In a lengthy blog post, he detailed how he has spent that past four decades studying disruptive tech and has come to the conclusion that AI will reduce the need for human labor because it will do most jobs better, faster and cheaper.
To avoid “economic dystopia” where “wealth gets increasingly concentrated at the top while both intellectual and physical work gets devalued” resulting in mass unemployment on a global scale, he points to one solution: Universal basic income (UBI).
“AI could create a world where a small elite thrives while the rest face economic instability, especially in a democracy that drifts without strong policy,” Khosla wrote.

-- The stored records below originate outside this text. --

Simulation summary

Crystal	System	Theory	Remark	Quadrupole coupling C_Q of ⁶⁷Zn [MHz]	Field-gradient asymmetry η
amorphous InGaZnO4 of low density (5.24 g/cm³)	Zn atom (bonded to 4 O; 2.76 Å from the defect) at an O vacancy (charge 0; the missing O was bonded to 3 In and 1 Zn; nearest metals In at 1.5 Å, In at 2.0 Å, Zn at 2.8 Å, In at 2.8 Å and In at 3.3 Å)	r²SCAN	such values missed their lab check; a learned potential made the glass	27.3	0.58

Computed values

Task: estimate the r2SCAN+U result for MoO2F (space group Cm).
Answer: ΔH_f -2.20 eV per atom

“As AI reduces the need for human labor, UBI could become crucial, with governments playing a key role in regulating AI’s impact and ensuring equitable wealth distribution,” he added. “As AI reduces labor costs and increases productivity, the role of government regulation will be crucial in managing the distribution of wealth and maintaining social welfare.

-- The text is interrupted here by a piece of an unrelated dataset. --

DFT results

Task: estimate the r²SCAN result for stannite CdCu₂GeS₄.
Answer: square root of the c-axis mean-square displacement (MSD) of S at 298 K 0.097 Å and √⟨u_⊥c²⟩ of S at 298 K 0.097 Å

The good news? Say hello to a 3-day week
It’s not all doom and gloom. If AI is used for good, rather than abused by those in power, Khosla wrote that it has the potential to “generate more than enough wealth to go around, and everyone will be better off than in a world without it.”
For those who are still in jobs, it could finally open up the possibility of a shorter week.
“With the right policies, we could smooth the transition and even usher in a 3-day workweek,” Khosla explained, while adding that in 10 years’ time, a million two-legged robots could have already taken over various drudge work.
The 69-year-old said that white collar workers may be first to go, but that blue collar workers won’t be immune from automation—and in his eyes most people will be happier for it.
“Take investment banking, for instance—is it gratifying to spend 16 hours a day hacking away at an Excel spreadsheet or PowerPoint deck, repeating the same rote tasks?”
“Is it truly fulfilling to spend 30 years mounting a single type of wheel onto cars on an assembly line? Such jobs, like farm work in 100°F heat, represent a form of servitude, not human flourishing.”
And in the scenario where 80% of our work is replaced by robots? Khosla makes the case for one-day workweek, where humans provide “the 20% of work we may need or want.”
“This shift could redefine what it means to be human—no longer confined by the drudgery of an assembly line job that defines one’s entire existence,” he added.
Rather than spending eight hours a day, five days a week working, people will be able to pursue hobbies, spend time with loved ones or, in Khosla’s case, take up gardening, skiing and hiking.
“Life won’t become less meaningful once we eradicate undesirable, toil-intensive jobs,” he concludes. “Quite the opposite—life will become more meaningful as the need to work 40 hours per week could disappear within a few decades for those countries that adapt to these technologies.”